_Try it_
I'd like an exact copy of every line from the start of the entries below through the line containing "Simulation summary", please.

(Dataset entries)

a-InGaZnO4, O atom (neighbours Ga at 1.84 Å (which has 3 O), In at 2.14 Å (6 O), In at 2.28 Å (6 O); 2.87 Å from the defect) at an O vacancy (charge +1; the missing O was bonded to 2 Ga and 1 Zn; nearest metals Ga at 1.8 Å, Ga at 1.8 Å, Zn at 2.4 Å, Ga at 3.9 Å and In at 3.9 Å); r²SCAN (remark: a learned potential made the glass; this form is never the stable one in HSE06); atomic s spin population ρs in the PAW sphere 0.004 electrons; np↑ − np↓ within the atomic PAW sphere 0.075 electrons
Simulation summary

Task: estimate the PBEsol on HSE06 geometries result for H at an interstitial site (Hᵢ) in baddeleyite-type HfO₂ (charge 0, spin 1/2, about C1 symmetry, nucleus: Hf with 7 O at 2.05 to 2.26 Å and 1 H at 2.13 Å, 2.13 Å from the atom with the most spin) (remark: this charge is never the stable one; the isotropic part lacks core polarization).
Answer: isotropic ¹⁷⁷Hf hyperfine coupling a 21.0 MHz and axial ¹⁷⁷Hf hyperfine coupling b (A∥ = a + 2b) 7.84 MHz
DFT results

Crystal  Case  Functional  Remark  ΔE_mix vs. isostructural 2D BP and 2D AlP [meV atom⁻¹]
AlBP2  sheet  PET-OMat-S+D3(BJ) (machine-learned potential)  doubtful: the cell and its end members may not have kept one structure  219.4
First-principles data

## HfZrNbSb (I4/mmm)
PBEsol results
bulk modulus: 133 GPa

## ZrGa12 (Fm-3m)
HISS results
theoretical band gap: 0.00 eV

(112̄0) hexagonal ZnLaSi surface in P6₃/mmc, hexagonal, 4.2 Å film / r²SCAN / mean NN distance 2.621 Å / geometric slab thickness excluding atomic radii 2.300 Å / shortest interatomic distance 2.363 Å
PtCoGe in P3m1, (11-20) surface, 6.1 Å film / PBEsol / mean NN distance 2.409 Å / geometric slab thickness excluding atomic radii 4.976 Å / shortest interatomic distance 2.309 Å
(100) orthorhombic AlZnCa surface in Imm2, orthorhombic, 6.8 Å film / r²SCAN / mean NN distance 2.804 Å / geometric slab thickness excluding atomic radii 4.884 Å / shortest interatomic distance 2.634 Å
(101̄0) NiAs-type PdTe surface, 7.2 Å film / r²SCAN / mean NN distance 2.734 Å / geometric slab thickness excluding atomic radii 5.767 Å / shortest interatomic distance 2.717 Å
(110) tetragonal AgNiTi surface in I4mm, tetragonal, 13.4 Å film / r²SCAN / mean NN distance 2.497 Å / geometric slab thickness excluding atomic radii 11.26 Å / shortest interatomic distance 2.321 Å
W6Ag, (110) film, about 8 Å thick ({521} on the underlying cubic axes), with Re for the outermost W / PBEsol / mean NN distance 2.547 Å / vertical distance between the top and bottom atoms 6.862 Å / nearest-neighbour distance from a substitution site to the rest of the slab 2.423 Å
(110) monoclinic Ni₇Ir₃ surface in C2/m, monoclinic, 10.4 Å film / r²SCAN / mean NN distance 2.454 Å / geometric slab thickness excluding atomic radii 9.419 Å / shortest interatomic distance 2.409 Å
InRuO₄, (001)-cut slab, about 8 Å thick (on the ordered crystal's own axes), with Se for the outermost O / PBEsol / mean NN distance 2.011 Å / vertical distance between the top and bottom atoms 8.239 Å / nearest-neighbour distance from a substitution site to the rest of the slab 2.330 Å
Ag3Cu in P4/mmm, (110) surface, 4.0 Å film / r²SCAN / mean NN distance 2.641 Å / geometric slab thickness excluding atomic radii 2.095 Å / shortest interatomic distance 2.558 Å
(100) tetragonal CuHfSc surface in P4/nmm, tetragonal, 7.8 Å film / r²SCAN / mean NN distance 2.731 Å / geometric slab thickness excluding atomic radii 6.234 Å / shortest interatomic distance 2.673 Å
(100) orthorhombic ordered Cd₀.₅Zn₀.₅O surface in Pna2₁, orthorhombic, 14.7 Å film / HSE06 / mean NN distance 1.989 Å / geometric slab thickness excluding atomic radii 12.91 Å / shortest interatomic distance 1.845 Å
(110) orthorhombic RuTa surface in Cmmm, orthorhombic, 9.0 Å film / r²SCAN / mean NN distance 2.639 Å / geometric slab thickness excluding atomic radii 6.819 Å / shortest interatomic distance 2.535 Å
[SevenNet-0+D3(BJ) (machine-learned potential)] MgY2HfO6 in P21/c, P substituting for O (site 3 of 3), 1 in 24: substitution energy E_sub = 7.21 eV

Calculations on trigonal Ru3TiAl2 [P-3m1] with PBEsol yield a calculated energy band gap of 0.00 eV. Calculations on CsIrTe2 [R-3m] with SevenNet-l3i5 (machine-learned potential) (remark: without LO-TO splitting) yield a highest Γ-point phonon frequency of 155 1/cm.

First-principles data

When Ca₂RhSb₂ [No. 12] is calculated with r²SCAN+rVV10, the field gradient Vzz (Rh) is 5.68 ×10²¹ V/m² and the field gradient's asymmetry (Rh) is 0.31. When Na₂CuSi₄O₁₀ [No. 2] is calculated with r²SCAN+U, the field gradient Vzz (Cu) is -14.6 ×10²¹ V/m², the field gradient's asymmetry (Cu) is 0.11, the quadrupole coupling size (Cu) is 77.7 MHz and the highest NQR line (Cu) is 38.9 MHz. We ran DFT (r2SCAN) on SrNi₂Zn [No. 160] and found that its wavelength (dip in reflectance) is 610 nm and its reflectance (dip in reflectance) is 48 %. We ran DFT (r2SCAN) on Ta₅Nb₂V [No. 55] and found that its sizes of spin moments (with spin-orbit coupling, V) is 1.60 μB. We ran DFT (r2SCAN) on YAl₄Sn [No. 216] and found that its mean Bader charge (Y) is 1.47 e, its mean Bader charge (Al) is -0.30 e and its mean Bader charge (Sn) is -0.26 e. We ran DFT (r2SCAN) on Cu₃Ga₂ [No. 12] and found that its field gradient Vzz (Ga) is 2.38 ×10²¹ V/m², its field gradient's asymmetry (Ga) is 0.82, its quadrupole coupling size (Ga) is 9.84 MHz and its highest NQR line (Ga) is 5.44 MHz. When PtCuZn2 [Pmmn] is calculated with DFT (r2SCAN), the shear modulus is 42.2 GPa, the Young's modulus is 116 GPa, the Poisson ratio is 0.38, the density is 12 g/cm³, the hydrostatic bulk modulus is 159 GPa and the universal anisotropy index is 1.0. We ran DFT (r2SCAN) on UIrGa₅ [No. 123] and found that its sizes of spin moments (with spin-orbit coupling, U) is 1.99 μB. When Rb₂LiCaBr₅ [No. 36] is calculated with r²SCAN+rVV10, the electrons per atom (filled shells, Rb 4p) is 6.0, the band centre from the valence band top (filled shells, Rb 4p) is -8.87 eV, the electrons per atom (filled shells, Br 4p) is 5.8 and the band centre from the valence band top (filled shells, Br 4p) is -1.06 eV. When LaNiIrGe₂ [No. 129] is calculated with DFT (r2SCAN), the resistivity times mean free path along worst axis is 57.9 ×10⁻¹⁶ Ω m². When K₅InI₆ [No. 12] is calculated with r²SCAN+rVV10, the mean Bader basin volume (K) is 22.9 Å³, the mean Bader basin volume (In) is 33.4 Å³ and the mean Bader basin volume (I) is 60.9 Å³. When LaPd₄Bi₄ [No. 87] is calculated with r²SCAN+rVV10, the electrons per atom (filled shells, Bi 6s) is 1.8, the band centre from the Fermi level (filled shells, Bi 6s) is -11.04 eV, the electrons per atom (filled shells, Bi 6p) is 3.2 and the band centre from the Fermi level (filled shells, Bi 6p) is -3.01 eV. When TiCrAg [No. 129] is calculated with DFT (r2SCAN), the permittivity at 633 nm (ε1) is -3.1 and the permittivity at 633 nm (ε2) is 25. When BaCa2PtO5 [Immm] is calculated with DFT (r2SCAN), the theoretical least direct gap with spin-orbit coupling is 1.14 eV. Experimentally, ScRh3Si7 (R-3c) has a volume of 14.56 Å³/atom (diffraction). When ScRh3Si7 [R-3c] is calculated with DFT (r2SCAN), the volume is 14.6 Å³ per atom. We ran DFT (r2SCAN) on La₅NiAu₂ [No. 55] and found that its reflectance (450 nm) is 48 %, its reflectance (550 nm) is 64 %, its reflectance (633 nm) is 65 % and its reflectance (650 nm) is 65 %.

_Finished exercise_
a-InGaZnO4, O atom (neighbours Ga at 1.84 Å (which has 3 O), In at 2.14 Å (6 O), In at 2.28 Å (6 O); 2.87 Å from the defect) at an O vacancy (charge +1; the missing O was bonded to 2 Ga and 1 Zn; nearest metals Ga at 1.8 Å, Ga at 1.8 Å, Zn at 2.4 Å, Ga at 3.9 Å and In at 3.9 Å); r²SCAN (remark: a learned potential made the glass; this form is never the stable one in HSE06); atomic s spin population ρs in the PAW sphere 0.004 electrons; np↑ − np↓ within the atomic PAW sphere 0.075 electrons
Simulation summary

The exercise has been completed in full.